_Directions_
In the text on lessons from cooperatives, how many commitments did Eroski's board design?

_Document excerpt_

BEGIN

Lesson 6Automation can make things more efficient without lost jobs.
As technology becomes more sophisticated, automation and efficiency is a given. Some theorists suggest that this will cause lots of unemployment, especially for the workers on the bottom. This has not been the case at Mondragon. According to José Antonio Yela from Eroski, automation will happen and is happening. But, MCC will not simply kick people out or turn them “into sausages,” as one spokesperson put it. Instead, they find ways to include the workers with value. Nobody has lost their jobs due to automation. This is in line with Eroski’s commitment to take care of workers. Eroski’s board designed ten commitments, which were voted on in the general assembly. The ninth commitment is to “take care of their employees.” Thus, instead of losing jobs, the workers find new value.
Yela provided an example about bringing automation to the warehouse. Instead of reducing the number of shifts and workers, the automation allowed the warehouse workers to work around the clock making use of their skills and the more efficient machines. Yela was insistent that automation only means shifted value for workers at this cooperative particularly because they are a cooperative.
Being a cooperative means that there are more important aspects to the business than laying off workers in order to maximize profits.
Lesson 7Cooperation is hard work, not utopia.
Eroski, a multistakeholder grocery store cooperative owned by workers and consumers, has an interesting data point on job satisfaction. Eroski has learned that sometimes the cooperative owners are less satisfied because they have higher expectations. However, it takes a lot of work to be in a cooperative. Simply put, democracy takes work; you have more rights, but you have more responsibilities.
Similarly, Armendariz is not interested in taking on the very big responsibility of participating on the social council of her cooperative. She suggested that when the company is in a good situation, everything flows well, but when it’s in a bad situation, it is not so easy. There is something about this disconnect between the impressive sovereignty of labor systems and the worker’s ability or willingness to step up. What we see, at RoundSky Solutions, for example, is that clear ways to step up (and the training support) can be helpful to encourage people to engage in those leadership roles.

END

_Data excerpt_
BEGIN

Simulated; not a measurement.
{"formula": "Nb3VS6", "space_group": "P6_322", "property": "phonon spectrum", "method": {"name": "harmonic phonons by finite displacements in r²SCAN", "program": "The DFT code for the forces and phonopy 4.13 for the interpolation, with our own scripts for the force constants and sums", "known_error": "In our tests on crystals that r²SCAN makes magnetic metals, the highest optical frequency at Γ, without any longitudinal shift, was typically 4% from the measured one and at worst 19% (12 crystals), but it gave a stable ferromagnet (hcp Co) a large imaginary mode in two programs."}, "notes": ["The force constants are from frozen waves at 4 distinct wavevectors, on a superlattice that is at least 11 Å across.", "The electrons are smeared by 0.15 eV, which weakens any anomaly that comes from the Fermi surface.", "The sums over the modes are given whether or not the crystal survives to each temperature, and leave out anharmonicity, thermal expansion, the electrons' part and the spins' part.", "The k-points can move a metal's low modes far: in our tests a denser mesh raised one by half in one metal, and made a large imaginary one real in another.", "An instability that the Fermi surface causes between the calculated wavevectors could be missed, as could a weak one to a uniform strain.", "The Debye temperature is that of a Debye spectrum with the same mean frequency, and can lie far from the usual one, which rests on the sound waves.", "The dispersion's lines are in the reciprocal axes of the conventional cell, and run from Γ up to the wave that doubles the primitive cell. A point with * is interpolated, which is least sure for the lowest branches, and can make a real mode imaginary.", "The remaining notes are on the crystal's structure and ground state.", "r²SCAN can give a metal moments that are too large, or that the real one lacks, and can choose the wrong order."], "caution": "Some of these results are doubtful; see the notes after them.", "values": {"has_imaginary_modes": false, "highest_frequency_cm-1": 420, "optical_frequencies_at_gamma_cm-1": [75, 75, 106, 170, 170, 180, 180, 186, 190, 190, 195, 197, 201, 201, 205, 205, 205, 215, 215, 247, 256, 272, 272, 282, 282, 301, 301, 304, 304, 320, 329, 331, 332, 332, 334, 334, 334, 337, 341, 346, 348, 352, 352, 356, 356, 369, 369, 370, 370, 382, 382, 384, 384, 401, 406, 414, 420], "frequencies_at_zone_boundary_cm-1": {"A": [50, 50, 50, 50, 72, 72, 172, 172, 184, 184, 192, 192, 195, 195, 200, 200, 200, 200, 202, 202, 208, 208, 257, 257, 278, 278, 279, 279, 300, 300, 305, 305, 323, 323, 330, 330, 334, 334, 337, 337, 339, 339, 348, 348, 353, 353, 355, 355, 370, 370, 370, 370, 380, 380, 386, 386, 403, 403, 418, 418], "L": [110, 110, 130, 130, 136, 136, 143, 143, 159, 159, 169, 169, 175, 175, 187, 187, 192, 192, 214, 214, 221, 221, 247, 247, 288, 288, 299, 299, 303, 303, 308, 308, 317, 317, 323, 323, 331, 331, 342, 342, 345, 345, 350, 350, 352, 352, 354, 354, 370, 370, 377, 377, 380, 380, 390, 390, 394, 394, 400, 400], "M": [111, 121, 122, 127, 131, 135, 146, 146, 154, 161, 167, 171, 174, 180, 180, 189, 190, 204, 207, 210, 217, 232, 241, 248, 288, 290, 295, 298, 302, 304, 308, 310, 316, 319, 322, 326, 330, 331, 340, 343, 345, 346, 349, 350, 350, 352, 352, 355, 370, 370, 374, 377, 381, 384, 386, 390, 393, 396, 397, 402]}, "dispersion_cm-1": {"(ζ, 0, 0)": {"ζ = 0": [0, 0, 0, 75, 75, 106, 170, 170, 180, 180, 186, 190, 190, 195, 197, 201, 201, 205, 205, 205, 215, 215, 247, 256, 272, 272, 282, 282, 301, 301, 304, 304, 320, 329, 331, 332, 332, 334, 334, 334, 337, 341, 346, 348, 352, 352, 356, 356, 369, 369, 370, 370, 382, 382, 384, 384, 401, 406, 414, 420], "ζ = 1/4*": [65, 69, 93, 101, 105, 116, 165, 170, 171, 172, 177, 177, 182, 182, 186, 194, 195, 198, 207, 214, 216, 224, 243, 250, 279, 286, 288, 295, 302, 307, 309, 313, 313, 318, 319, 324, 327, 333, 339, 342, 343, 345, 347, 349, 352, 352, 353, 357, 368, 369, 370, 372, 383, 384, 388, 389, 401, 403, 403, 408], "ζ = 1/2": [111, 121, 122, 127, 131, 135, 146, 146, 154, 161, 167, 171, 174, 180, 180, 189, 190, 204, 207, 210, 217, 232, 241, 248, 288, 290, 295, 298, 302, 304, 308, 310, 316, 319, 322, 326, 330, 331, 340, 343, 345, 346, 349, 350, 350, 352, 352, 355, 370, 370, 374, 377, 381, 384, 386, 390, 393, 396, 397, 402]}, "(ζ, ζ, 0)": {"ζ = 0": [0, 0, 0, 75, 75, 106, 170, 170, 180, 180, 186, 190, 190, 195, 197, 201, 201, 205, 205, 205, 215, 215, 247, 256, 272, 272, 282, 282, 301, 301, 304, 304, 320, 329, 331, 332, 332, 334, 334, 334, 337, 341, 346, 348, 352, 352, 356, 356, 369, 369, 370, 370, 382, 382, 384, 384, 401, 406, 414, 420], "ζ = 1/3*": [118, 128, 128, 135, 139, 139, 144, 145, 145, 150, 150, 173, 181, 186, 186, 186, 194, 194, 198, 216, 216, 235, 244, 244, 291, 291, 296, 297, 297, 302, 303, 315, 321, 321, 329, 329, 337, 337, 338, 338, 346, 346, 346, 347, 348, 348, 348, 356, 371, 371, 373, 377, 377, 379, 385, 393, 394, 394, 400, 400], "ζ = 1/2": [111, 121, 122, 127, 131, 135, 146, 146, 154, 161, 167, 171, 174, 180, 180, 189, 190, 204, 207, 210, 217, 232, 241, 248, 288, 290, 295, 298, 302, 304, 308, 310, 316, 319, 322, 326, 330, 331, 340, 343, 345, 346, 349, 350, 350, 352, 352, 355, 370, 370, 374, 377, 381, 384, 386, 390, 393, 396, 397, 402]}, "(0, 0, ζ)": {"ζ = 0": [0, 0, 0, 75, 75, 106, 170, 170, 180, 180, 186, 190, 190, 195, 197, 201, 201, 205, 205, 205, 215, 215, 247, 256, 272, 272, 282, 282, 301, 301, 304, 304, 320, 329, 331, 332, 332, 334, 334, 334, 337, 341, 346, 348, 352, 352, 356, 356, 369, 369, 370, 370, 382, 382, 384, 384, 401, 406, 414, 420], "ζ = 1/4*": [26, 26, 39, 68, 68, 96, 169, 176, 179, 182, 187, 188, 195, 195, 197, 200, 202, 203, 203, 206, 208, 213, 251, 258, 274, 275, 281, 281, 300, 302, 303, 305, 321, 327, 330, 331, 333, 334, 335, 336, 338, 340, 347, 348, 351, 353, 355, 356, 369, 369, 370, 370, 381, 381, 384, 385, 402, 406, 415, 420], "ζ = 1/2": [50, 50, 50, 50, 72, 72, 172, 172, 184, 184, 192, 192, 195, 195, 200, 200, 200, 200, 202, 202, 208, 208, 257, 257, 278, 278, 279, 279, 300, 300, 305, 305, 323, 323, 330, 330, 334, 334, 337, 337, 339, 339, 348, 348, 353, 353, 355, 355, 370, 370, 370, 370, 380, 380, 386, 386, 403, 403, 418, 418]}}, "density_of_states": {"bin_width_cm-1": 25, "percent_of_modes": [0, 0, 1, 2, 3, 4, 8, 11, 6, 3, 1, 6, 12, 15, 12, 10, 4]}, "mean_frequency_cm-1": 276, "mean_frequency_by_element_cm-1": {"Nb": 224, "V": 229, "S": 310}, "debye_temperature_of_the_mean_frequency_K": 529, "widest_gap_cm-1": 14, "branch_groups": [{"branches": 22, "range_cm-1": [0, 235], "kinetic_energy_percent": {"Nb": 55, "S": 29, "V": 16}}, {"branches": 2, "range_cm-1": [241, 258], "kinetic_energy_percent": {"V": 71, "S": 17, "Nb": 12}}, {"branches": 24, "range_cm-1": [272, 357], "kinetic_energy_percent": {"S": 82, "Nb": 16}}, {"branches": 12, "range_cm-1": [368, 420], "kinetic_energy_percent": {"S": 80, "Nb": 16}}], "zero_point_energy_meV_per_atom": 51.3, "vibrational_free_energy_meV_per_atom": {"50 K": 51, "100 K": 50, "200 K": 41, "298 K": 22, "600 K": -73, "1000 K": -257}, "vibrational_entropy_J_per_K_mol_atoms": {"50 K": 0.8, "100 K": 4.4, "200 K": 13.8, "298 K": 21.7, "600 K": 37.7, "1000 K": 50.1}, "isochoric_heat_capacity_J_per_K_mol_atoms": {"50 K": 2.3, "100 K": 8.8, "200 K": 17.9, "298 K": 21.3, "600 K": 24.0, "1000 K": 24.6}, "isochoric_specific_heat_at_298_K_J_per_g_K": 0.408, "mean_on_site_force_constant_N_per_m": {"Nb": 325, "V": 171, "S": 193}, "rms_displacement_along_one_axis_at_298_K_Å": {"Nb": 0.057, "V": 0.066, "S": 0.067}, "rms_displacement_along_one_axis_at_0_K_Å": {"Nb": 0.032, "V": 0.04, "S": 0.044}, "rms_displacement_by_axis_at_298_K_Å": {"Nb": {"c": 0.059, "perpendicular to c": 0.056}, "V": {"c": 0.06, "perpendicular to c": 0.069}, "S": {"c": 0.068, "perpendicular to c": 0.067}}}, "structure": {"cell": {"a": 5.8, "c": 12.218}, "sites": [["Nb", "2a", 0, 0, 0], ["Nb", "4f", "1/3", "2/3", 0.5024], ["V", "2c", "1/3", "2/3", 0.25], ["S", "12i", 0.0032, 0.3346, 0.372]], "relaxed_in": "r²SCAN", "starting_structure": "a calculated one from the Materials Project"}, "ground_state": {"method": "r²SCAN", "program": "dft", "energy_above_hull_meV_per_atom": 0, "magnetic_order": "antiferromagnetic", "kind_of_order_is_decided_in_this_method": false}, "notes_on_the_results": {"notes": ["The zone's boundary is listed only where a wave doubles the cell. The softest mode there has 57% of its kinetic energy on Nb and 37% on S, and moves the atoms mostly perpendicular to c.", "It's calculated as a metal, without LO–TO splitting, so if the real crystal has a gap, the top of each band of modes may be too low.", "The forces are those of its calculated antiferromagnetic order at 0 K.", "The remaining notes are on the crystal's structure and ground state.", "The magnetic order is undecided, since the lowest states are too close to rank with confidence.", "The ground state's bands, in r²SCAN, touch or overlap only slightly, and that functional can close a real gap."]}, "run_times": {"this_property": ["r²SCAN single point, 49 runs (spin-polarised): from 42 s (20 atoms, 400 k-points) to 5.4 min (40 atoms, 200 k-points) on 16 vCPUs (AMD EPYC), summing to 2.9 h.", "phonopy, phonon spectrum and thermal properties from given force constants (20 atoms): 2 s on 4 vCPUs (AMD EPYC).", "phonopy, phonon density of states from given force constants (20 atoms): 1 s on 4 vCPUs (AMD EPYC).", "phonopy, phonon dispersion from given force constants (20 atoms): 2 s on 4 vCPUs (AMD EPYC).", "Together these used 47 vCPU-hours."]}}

END

_Solution for this exercise_
Ten commitments.